● **Problem requirements**: In the polyomino text, how is a polyomino made?

● **Page text**:
- Opening Delimiter -

Here is a problem which arose from an earlier question. I'll change the terminology but not the question: A polyomino is a region with a connected interior made by joining one or more unit squares edge to edge. We will allow translating, reflecting and rotating polyominos but always with corners at integer points (and sides horizontal and vertical.)

It seems obvious that any two polyominoes, neither a single square, can be positioned so that their interiors are disjoint but they share at least two edges. Find a proof, preferably an elegant one, or perhaps a counter-example.

If we only insisted on being connected at corners this would not be true.

- Closing Delimiter -

● **Dataset excerpt**:
- Opening Delimiter -

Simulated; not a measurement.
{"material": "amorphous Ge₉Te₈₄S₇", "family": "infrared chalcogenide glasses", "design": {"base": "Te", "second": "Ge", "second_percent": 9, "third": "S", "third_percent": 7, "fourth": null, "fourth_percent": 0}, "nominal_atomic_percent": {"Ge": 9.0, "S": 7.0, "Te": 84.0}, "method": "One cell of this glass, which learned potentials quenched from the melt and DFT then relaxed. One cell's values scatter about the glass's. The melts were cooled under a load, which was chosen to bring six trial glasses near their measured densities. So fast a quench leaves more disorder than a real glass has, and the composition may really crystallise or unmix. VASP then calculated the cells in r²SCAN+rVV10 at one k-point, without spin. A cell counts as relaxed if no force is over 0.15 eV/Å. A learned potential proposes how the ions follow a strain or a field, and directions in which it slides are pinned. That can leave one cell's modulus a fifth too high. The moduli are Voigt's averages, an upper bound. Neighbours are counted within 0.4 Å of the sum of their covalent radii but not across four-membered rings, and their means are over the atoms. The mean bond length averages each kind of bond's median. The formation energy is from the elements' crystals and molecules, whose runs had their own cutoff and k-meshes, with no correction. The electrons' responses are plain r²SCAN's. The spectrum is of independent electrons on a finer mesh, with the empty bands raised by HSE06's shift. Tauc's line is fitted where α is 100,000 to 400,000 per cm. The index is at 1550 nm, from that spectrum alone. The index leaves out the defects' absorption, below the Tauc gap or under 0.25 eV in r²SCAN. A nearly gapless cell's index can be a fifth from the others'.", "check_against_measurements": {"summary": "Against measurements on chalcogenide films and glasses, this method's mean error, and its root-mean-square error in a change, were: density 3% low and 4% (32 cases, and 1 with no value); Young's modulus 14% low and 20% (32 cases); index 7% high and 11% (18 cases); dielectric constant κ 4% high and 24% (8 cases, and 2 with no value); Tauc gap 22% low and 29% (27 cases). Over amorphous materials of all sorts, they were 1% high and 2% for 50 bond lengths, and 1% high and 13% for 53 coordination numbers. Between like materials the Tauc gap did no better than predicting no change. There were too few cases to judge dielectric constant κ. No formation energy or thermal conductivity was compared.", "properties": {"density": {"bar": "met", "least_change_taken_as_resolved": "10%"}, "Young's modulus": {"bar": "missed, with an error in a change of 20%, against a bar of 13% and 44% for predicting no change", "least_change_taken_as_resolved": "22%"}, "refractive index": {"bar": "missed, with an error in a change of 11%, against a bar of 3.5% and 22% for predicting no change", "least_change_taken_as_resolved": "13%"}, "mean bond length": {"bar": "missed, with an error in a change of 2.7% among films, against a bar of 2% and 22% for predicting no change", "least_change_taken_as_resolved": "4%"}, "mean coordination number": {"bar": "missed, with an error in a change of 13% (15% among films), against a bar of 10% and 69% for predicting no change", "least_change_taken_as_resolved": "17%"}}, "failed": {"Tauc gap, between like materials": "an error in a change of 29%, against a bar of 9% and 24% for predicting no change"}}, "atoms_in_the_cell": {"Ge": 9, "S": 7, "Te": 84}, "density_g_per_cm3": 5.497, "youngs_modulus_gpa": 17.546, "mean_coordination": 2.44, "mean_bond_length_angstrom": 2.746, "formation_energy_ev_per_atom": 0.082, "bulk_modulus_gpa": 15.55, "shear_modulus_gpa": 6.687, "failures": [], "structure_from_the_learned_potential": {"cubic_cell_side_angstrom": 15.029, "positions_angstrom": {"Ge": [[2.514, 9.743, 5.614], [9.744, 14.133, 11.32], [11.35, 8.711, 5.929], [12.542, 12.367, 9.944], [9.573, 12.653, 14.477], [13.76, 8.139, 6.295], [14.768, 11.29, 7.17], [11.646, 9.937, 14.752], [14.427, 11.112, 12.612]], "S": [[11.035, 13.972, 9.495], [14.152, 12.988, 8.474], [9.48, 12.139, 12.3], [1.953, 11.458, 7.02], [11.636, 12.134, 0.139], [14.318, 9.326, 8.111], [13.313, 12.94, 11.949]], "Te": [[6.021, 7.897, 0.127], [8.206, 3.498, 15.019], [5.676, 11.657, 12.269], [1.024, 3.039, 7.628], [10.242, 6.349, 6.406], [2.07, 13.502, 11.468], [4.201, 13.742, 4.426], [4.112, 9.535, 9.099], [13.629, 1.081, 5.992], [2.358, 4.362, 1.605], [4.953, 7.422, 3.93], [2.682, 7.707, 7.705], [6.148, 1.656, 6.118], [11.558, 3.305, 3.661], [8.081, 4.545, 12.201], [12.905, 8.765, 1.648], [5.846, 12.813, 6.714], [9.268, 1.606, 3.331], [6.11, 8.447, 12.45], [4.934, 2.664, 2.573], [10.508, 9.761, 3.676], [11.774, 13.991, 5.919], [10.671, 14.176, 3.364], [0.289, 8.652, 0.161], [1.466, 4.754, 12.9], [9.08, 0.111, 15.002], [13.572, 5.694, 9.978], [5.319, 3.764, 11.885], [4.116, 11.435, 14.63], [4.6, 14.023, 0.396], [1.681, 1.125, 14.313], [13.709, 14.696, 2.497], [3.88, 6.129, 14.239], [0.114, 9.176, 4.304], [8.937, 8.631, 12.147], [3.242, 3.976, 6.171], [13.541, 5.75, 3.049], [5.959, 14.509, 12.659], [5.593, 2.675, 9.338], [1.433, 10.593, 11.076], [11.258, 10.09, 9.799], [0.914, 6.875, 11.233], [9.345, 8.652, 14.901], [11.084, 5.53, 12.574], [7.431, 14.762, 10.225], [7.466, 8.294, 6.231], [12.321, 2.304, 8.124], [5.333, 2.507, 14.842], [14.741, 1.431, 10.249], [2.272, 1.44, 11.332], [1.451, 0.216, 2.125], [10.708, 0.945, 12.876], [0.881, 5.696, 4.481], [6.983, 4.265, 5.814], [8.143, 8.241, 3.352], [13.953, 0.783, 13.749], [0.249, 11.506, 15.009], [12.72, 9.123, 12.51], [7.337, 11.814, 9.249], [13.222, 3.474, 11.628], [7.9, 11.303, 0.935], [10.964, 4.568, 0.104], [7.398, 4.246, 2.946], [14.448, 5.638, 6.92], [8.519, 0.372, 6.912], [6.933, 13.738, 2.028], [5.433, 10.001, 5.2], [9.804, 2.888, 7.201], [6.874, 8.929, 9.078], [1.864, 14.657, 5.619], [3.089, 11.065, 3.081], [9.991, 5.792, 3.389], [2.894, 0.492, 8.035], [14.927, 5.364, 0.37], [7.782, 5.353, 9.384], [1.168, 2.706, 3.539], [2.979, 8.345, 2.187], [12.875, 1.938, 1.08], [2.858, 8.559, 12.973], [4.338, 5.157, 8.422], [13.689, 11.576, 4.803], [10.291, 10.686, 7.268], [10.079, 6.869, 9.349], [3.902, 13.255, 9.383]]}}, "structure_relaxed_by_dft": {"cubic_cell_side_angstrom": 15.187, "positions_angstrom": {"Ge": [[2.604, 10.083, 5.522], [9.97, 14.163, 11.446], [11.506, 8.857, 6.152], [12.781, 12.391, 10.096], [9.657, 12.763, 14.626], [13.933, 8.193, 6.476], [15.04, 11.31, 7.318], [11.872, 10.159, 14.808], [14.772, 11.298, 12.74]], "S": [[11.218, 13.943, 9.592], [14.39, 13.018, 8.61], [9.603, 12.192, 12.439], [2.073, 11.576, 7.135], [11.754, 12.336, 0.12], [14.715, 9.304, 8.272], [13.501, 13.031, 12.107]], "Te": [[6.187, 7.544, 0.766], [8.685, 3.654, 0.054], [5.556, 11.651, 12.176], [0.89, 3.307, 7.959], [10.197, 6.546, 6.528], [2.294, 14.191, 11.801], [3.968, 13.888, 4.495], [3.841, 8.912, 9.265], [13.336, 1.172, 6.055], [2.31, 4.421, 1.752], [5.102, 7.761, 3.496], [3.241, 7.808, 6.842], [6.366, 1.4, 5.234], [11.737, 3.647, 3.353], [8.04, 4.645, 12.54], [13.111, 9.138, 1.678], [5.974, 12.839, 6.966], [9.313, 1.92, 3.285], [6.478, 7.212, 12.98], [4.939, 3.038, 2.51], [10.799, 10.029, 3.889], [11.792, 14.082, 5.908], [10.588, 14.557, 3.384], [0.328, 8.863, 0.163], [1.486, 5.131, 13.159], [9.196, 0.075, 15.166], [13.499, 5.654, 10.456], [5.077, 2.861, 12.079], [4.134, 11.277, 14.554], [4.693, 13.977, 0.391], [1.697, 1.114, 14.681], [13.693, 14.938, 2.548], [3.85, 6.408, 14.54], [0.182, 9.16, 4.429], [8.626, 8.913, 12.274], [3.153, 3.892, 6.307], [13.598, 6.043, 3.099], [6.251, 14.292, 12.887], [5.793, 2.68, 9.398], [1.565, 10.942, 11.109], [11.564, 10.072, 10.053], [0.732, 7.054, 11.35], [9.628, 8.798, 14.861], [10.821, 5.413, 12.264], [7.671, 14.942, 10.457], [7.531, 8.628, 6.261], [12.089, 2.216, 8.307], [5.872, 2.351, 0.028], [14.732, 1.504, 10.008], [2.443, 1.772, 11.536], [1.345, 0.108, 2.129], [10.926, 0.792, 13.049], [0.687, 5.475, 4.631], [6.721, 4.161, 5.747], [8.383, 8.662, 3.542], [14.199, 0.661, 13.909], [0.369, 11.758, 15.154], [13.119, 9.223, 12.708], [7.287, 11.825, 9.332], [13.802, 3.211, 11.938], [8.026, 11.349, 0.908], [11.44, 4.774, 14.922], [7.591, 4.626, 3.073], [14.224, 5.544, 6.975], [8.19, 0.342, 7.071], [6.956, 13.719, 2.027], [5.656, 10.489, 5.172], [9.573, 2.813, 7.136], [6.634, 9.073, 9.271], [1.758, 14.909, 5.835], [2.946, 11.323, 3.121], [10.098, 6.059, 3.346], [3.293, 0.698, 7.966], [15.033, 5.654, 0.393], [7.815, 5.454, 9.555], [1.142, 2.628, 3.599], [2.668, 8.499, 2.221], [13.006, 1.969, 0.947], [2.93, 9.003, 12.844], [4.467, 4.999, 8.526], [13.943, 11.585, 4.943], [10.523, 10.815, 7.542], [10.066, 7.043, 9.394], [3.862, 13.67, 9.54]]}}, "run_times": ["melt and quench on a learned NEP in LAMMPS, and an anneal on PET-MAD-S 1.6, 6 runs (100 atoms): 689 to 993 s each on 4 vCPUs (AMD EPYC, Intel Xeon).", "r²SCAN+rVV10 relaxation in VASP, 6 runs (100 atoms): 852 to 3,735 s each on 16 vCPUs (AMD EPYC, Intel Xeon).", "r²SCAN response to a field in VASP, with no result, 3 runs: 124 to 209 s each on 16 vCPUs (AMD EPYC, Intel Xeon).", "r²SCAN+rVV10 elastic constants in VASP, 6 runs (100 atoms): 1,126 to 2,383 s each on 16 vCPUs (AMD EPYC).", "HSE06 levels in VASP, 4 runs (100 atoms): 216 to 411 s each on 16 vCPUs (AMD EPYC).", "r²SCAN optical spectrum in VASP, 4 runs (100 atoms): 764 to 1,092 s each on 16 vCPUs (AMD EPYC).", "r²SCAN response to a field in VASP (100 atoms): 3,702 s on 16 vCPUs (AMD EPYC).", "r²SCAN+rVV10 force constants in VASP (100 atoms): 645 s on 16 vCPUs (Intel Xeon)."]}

- Closing Delimiter -

● **Solution below**: By joining one or more unit squares edge to edge, forming a region with a connected interior.